Rotational spectroscopy of the isotopic species of silicon monosulfide, SiS

Abstract

Pure rotational transitions of silicon monosulfide (²⁸Si³²S) and its rare isotopic species have been observed in their ground as well as vibrationally excited states by employing Fourier transform microwave (FTMW) spectroscopy of a supersonic molecular beam at centimetre wavelengths (13–37 GHz) and by using long-path absorption spectroscopy at millimetre and submillimetre wavelengths (127–925 GHz).
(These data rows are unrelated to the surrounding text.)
Approximate values from a learned model (not simulated directly)

Within ML-r2SCAN with HSE06 band edges, the O-terminated diamond(001)/BaSi interface (remark: this method failed a lab check) is found to have an n-type barrier height of 3.28 eV.
Within ML-HSE06, monoclinic Ga7GeAs3S4 in Pm is found to have an estimated band gap of 1.67 eV.
the tetragonal Ni3P(110)/orthorhombic ScAlN2(110) [wurtzite (10-10)] interface was studied in ML-r2SCAN+rVV10 with HSE06 band edges (remark: this method failed a lab check), where its n-type barrier height equals 2.19 eV.
Cu and Ga on each other's sites in CuGa3 in P42/mnm (charge: 0) was studied in ML-r2SCAN, where its energy cost of swapping two nearby atoms equals 0.53 eV.
Within ML-r2SCAN, Bi3Ba/a-HfO2 (remark: a learned potential made the glass) is found to have an ideal work of separation with unrelaxed surfaces of 1.40 J/m^2.
A phosphorus-for-germanium substitution in triclinic Al4Ge9SiO26 in P-1 was studied in ML-DD-RSH-CAM (remark: further charges may be stable), where its donor level (+/0) above E_v equals 5.88 eV.
Within ML-r2SCAN+rVV10 with HSE06 band edges, monolayer Bi2Te3 on Sb(01-12) (remark: this method failed a lab check) is found to have an n-type barrier height of -0.62 eV.
orthorhombic MgCuAl4 in Cmcm was studied in ML-r2SCAN, where its shear modulus of elasticity equals 43.0 GPa.
Within ML-r2SCAN, an isolated Mg impurity in hexagonal Ni in P6/mmm is found to have an impurity solution energy relative to its pure element of -0.07 eV.
the single-layer phosphorene/TaS2 interface was studied in ML-r2SCAN+rVV10 with HSE06 band edges (remark: this method failed a lab check), where its n-type barrier height equals 1.36 eV.
Te6Se94 glass was studied in an ML model of a learned potential, where its density ρ equals 4.19 g/cc.
Within ML-r2SCAN+U, the (40-1) surface of UGa4WO12 in C2/m is found to have an IP of 7.73 eV.
the TiN(001)/La2SiO5(−101) interface was studied in ML-r2SCAN+rVV10 with HSE06 band edges, where its n-type barrier height equals 1.77 eV.
TlO_x-inserted amorphous SiO2/HfO2 at a cation dose of 3.6×10¹⁴ cm⁻² was studied in ML-r2SCAN (remark: a learned potential made the glass; this method failed a lab check; the HfO2 is largely crystalline), where its threshold-voltage change (ΔV_TH) equals -1.157 V.
amorphous As98Sc2 oxynitride with 7% N was studied in an ML model of a learned potential, where its density ρ equals 3.62 g/cc.
Within ML-r2SCAN, the (001) surface of TlIrS3 in Pnma is found to have a surface energy of 0.27 J/m^2.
amorphous Si73B22Ta5 oxynitride with 25% N
functional: ML-r2SCAN with HSE06's shift
remark: a learned potential made the glass; this method failed a lab check
refractive index at 633 nm: 1.634

Sr2Pt in P42/mnm
functional: ML-r²SCAN
lowest plasma frequency: 1.72 eV

CsLiUTe3 in Cmcm
functional: ML-r2SCAN+rVV10
cohesive energy: 3.88 eV/atom

Cu₂SeF₈ in I4̄2m
functional: ML-r2SCAN+U
hole mass (in the ab plane): 3.4 m_e

K₂MnCSeS₆ in R3̄
functional: ML-r2SCAN+U
electron mass (in the ab plane): 1.45 m_e

C15H17N3O2 in P21
functional: ML-r2SCAN+rVV10 and HSE06
highest polar longitudinal frequency: 3382 cm-1

Li₁₃As₄N₁₀Cl₃ in Fm3̄m
functional: ML-r²SCAN
transverse sound speed: 3.74 km/s

Zr2Pt3AuAl2 in P3m1
functional: ML-r²SCAN
universal anisotropy index: 0.091

KMoO(PO₄)Cl in P4/nmm, T/K = 300
functional: ML-r2SCAN+U
frequency below which heat is carried (50%): 67.1 cm-1

HfRh₄ in I4/m
functional: ML-r²SCAN
interband ε2 (3 eV): 19.5

MgGa₂TiO₆ in Pna2₁
functional: ML-r2SCAN+rVV10 shifted to the HSE06 gap
onset of direct absorption at 1 per μm: 5.12 eV

Sc₄Co₃Ru in P4/mmm
functional: ML-r²SCAN
resistivity times mean free path along worst axis: 29.4 ×10⁻¹⁶ Ω m²

yttrium metaborate in Ibam, Y self-interstitial, at the allowed chemical potentials that minimize its formation energy
functional: ML-r2SCAN with HSE06 band edges
remark: further charges may be stable
formation energy with Fermi level at valence band top (charge 0): 8.31 eV

B8H6MnI2N4 in Cmcm
functional: ML-r2SCAN+rVV10 shifted to the HSE06 gap
refractive index at 589 nm (along c): 1.91

LaPt₂GaGe in P4/nmm
functional: ML-r²SCAN
reflectance (dip in reflectance): 36.2 %

Zr₁₀Pd₃Pt₃ in P6̄2m
functional: ML-r²SCAN
cohesive energy: 6.09 eV/atom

Crystal  Method  Remark  Result
Ga₀.₆₈₇₅Al₀.₃₁₂₅Sb/In₀.₄₃₇₅Ga₀.₅₆₂₅As₀.₈₁₂₅P₀.₁₈₇₅ heterojunction (substrate: GaAs(110))  ML-HSE06 + SOC  this method failed a lab check  VBO (Al₀.₃₁₂₅Ga₀.₆₈₇₅Sb − In₀.₄₃₇₅Ga₀.₅₆₂₅As₀.₈₁₂₅P₀.₁₈₇₅) 0.9 eV
AlSb/In₀.₁₈₇₅Al₀.₃₇₅Ga₀.₄₃₇₅Sb heterojunction (substrate: GaAs(001))  ML-HSE06 + SOC  this method failed a lab check  VBO (AlSb − In₀.₁₈₇₅Al₀.₃₇₅Ga₀.₄₃₇₅Sb) -0.4 eV
InAs0.9375Sb0.0625/In0.75Al0.125Ga0.125As0.75Sb0.25 on InAs(001)  ML-HSE06 + SOC  this method failed a lab check  VBO (InAs₀.₉₃₇₅Sb₀.₀₆₂₅ − In₀.₇₅Al₀.₁₂₅Ga₀.₁₂₅As₀.₇₅Sb₀.₂₅) -0.1 eV
Al₀.₁₂₅Ga₀.₈₇₅As₀.₅₆₂₅Sb₀.₄₃₇₅/Al₀.₇₅In₀.₂₅As heterojunction (substrate: InP(110))  ML-HSE06 + SOC  this method failed a lab check  VBO (Al₀.₁₂₅Ga₀.₈₇₅As₀.₅₆₂₅Sb₀.₄₃₇₅ − In₀.₂₅Al₀.₇₅As) 0.7 eV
Crystal, Space group, Theory, Result
Y2ScSbO7, "Imma, No. 74", ML-r²SCAN shifted to the HSE06 gap, onset of direct absorption at 10 per μm 6.1 eV
Cs3MoN3, "Cmcm, No. 63", ML-r²SCAN shifted to the HSE06 gap, predicted onset above band gap 0.15 eV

## Sr2Ca5Zn2Ag2Sb7 (Cmmm)
ML-r²SCAN+rVV10 results
reflectivity for light of wavelength 450 nm: 43.7 %

## Ba7Ag2Ge2Ir2Pd (P-4)
ML-DFT (r2SCAN) results
reflectivity for light of wavelength 450 nm: 41.2 %

## orthorhombic Y4Pt9Al24 (Amm2)
ML-DFT (r2SCAN) results
reflectivity for light of wavelength 450 nm: 52.3 %

## CaMgRh6 (P4/mmm)
ML-DFT (r2SCAN) results
reflectivity for light of wavelength 450 nm: 64.5 %

## Mn2Ni9Sn2Au (R32)
ML-DFT (r2SCAN) results
reflectivity for light of wavelength 450 nm: 51.0 %

## NiB3 (C2/m)
ML-DFT (r2SCAN) results
reflectivity for light of wavelength 450 nm: 40.6 %

## orthorhombic Sr2Fe2Sb2As (P2221)
ML-r²SCAN+rVV10 results
reflectivity for light of wavelength 450 nm: 37.4 %

## orthorhombic ScPd2Pt (Pmmn)
ML-DFT (r2SCAN) results
reflectivity for light of wavelength 450 nm: 54.3 %

## trigonal SrPdSe2Si2 (P-3m1)
ML-DFT (r2SCAN) results
reflectivity for light of wavelength 450 nm: 31.3 %

## orthorhombic Sr2Pt6AlP (Pmm2)
ML-DFT (r2SCAN) results
reflectivity for light of wavelength 450 nm: 52.1 %

## YZrAs2 (P4/mmm)
ML-DFT (r2SCAN) results
reflectivity for light of wavelength 450 nm: 38.2 %

## orthorhombic BaMnP3 (Cmcm)
ML-DFT (r2SCAN) results
reflectivity for light of wavelength 450 nm: 39.7 %

## monoclinic LiNb2Te4 (Pm)
ML-DFT (r2SCAN) results
reflectivity for light of wavelength 450 nm: 38.3 %

## Ta2V3Os (R-3m)
ML-DFT (r2SCAN) results
reflectivity for light of wavelength 450 nm: 60.6 %

## orthorhombic YLa2PdO2Sn3 (Amm2)
ML-DFT (r2SCAN) results
reflectivity for light of wavelength 450 nm: 42.5 %

## Zr2Cu3NiRh6 (R-3m)
ML-DFT (r2SCAN) results
reflectivity for light of wavelength 450 nm: 58.8 %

Neural-network predictions for possibly hypothetical materials (not calculations):

compound	symmetry	functional	predicted band gap [eV]
YAlGa	Cmcm	ML-r²SCAN+rVV10	0.00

Compound  Symmetry  System  Method  Remark  Result
Sr2MgWO6  Fm-3m  (100) slab, from the bulk band edges  ML-HSE06  -  E_vac − E_VBM 5.48 eV
Zn4CrFe6Pd3Au  P2/m  -  ML-r²SCAN  -  incompressibility 147 GPa
a-SiO2–La2O3–Y2O3–Al2O3 (62.1 mol% SiO2, 25.5 mol% La2O3, 6.9 mol% Y2O3, 5.5 mol% Al2O3)  -  -  ML-r²SCAN  a learned potential made the glass  estimated band gap including tail states 4.54 eV
Ca2Ga3Ge  Pccm  -  ML-r²SCAN  -  incompressibility 55 GPa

Estimates from a network trained on simulations (not calculations).

crystal  theory  remark  result
monoclinic PrNbO4(110)/wurtzite-stannite Cu2HgSiS4(110) heterojunction  ML-r²SCAN+rVV10 with HSE06 band edges  4f levels left out  valence band discontinuity ΔEv (positive if higher in PrNbO4) -1.73 eV
P213 FeSi(100) on R3c LiTaO3(11-20)  ML-r²SCAN+rVV10 with HSE06 band edges  -  valence band discontinuity ΔEv (positive if higher in FeSi) 3.36 eV
I4/mmm Ba2ZnN2(101) on P63/mmc CaIn2P2(0001)  ML-r²SCAN+rVV10 with HSE06 band edges  -  valence band discontinuity ΔEv (positive if higher in Ba2ZnN2) -0.64 eV
trigonal SrSb2O6(11-20)/hexagonal WSe2(0001) heterojunction  ML-r²SCAN+rVV10 with HSE06 band edges  -  valence band discontinuity ΔEv (positive if higher in SrSb2O6) -3.52 eV
Fm-3m KH(100) on Pnma Ca2Ge(001)  ML-r²SCAN+rVV10 with HSE06 band edges  -  valence band discontinuity ΔEv (positive if higher in KH) -3.59 eV
BaSnF6(10-10) [R-3m]/tetragonal Zr3GeO8(001) heterojunction  ML-r²SCAN+rVV10 with HSE06 band edges  -  valence band discontinuity ΔEv (positive if higher in BaSnF6) -2.63 eV
cubic Ar(100)/monoclinic Ag2ZnSiO4(010) heterojunction  ML-r²SCAN+rVV10 with HSE06 band edges  -  valence band discontinuity ΔEv (positive if higher in Ar) -4.40 eV
orthorhombic AgCuS(001)/zircon-type HfSiO4(101) heterojunction, fit 2  ML-r²SCAN+rVV10 with HSE06 band edges  -  valence band discontinuity ΔEv (positive if higher in AgCuS) 2.76 eV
ML estimates for real and hypothetical materials

Formula & Method & Remark & Conduction band discontinuity (barrier for electrons) [eV] \\
\hline
amorphous Mg0.7Ga0.3O1.15 on GaN & ML-r²SCAN with hybrid band edges & a learned potential made the glass; this method failed a lab check & 0.67 \\
GaN–amorphous B$_2$Hf$_2$O$_7$ interface & ML-r²SCAN with hybrid band edges & a learned potential made the glass; this method failed a lab check & 2.83 \\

compound & symmetry & functional & surface energy [J m-2] \\
\hline
monoclinic Sr₃CuP₂Rh₁₄ (011) & Pm, monoclinic & ML-DFT (r2SCAN) & 1.61 \\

The latter measurements include 91 transition frequencies for ²⁸Si³²S, ²⁸Si³³S, ²⁸Si³⁴S, ²⁹Si³²S and ³⁰Si³²S in υ = 0, as well as 5 lines for ²⁸Si³²S in υ = 1, with rotational quantum numbers J″ ≤ 52. The centimetre-wave measurements include more than 300 newly recorded lines. Together with previous data they result in almost 600 transitions (J″ = 0 and 1) from all twelve possible isotopic species, including ²⁹Si³⁶S and ³⁰Si³⁶S, which have fractional abundances of about 7 × 10⁻⁶ and 4.5 × 10⁻⁶, respectively. Rotational transitions were observed from υ = 0 for the least abundant isotopic species to as high as υ = 51 for the main species. Owing to the high spectral resolution of the FTMW spectrometer, hyperfine structure from the nuclear electric quadrupole moment of ³³S was resolved for species containing this isotope, as was much smaller nuclear spin-rotation splitting for isotopic species involving ²⁹Si. By combining the measurements here with previously published microwave and infrared data in one global fit, an improved set of spectroscopic parameters for SiS has been derived which include several terms describing the breakdown of the Born–Oppenheimer approximation. With this parameter set, highly accurate rotational frequencies for this important astronomical molecule can now be predicted well into the terahertz region.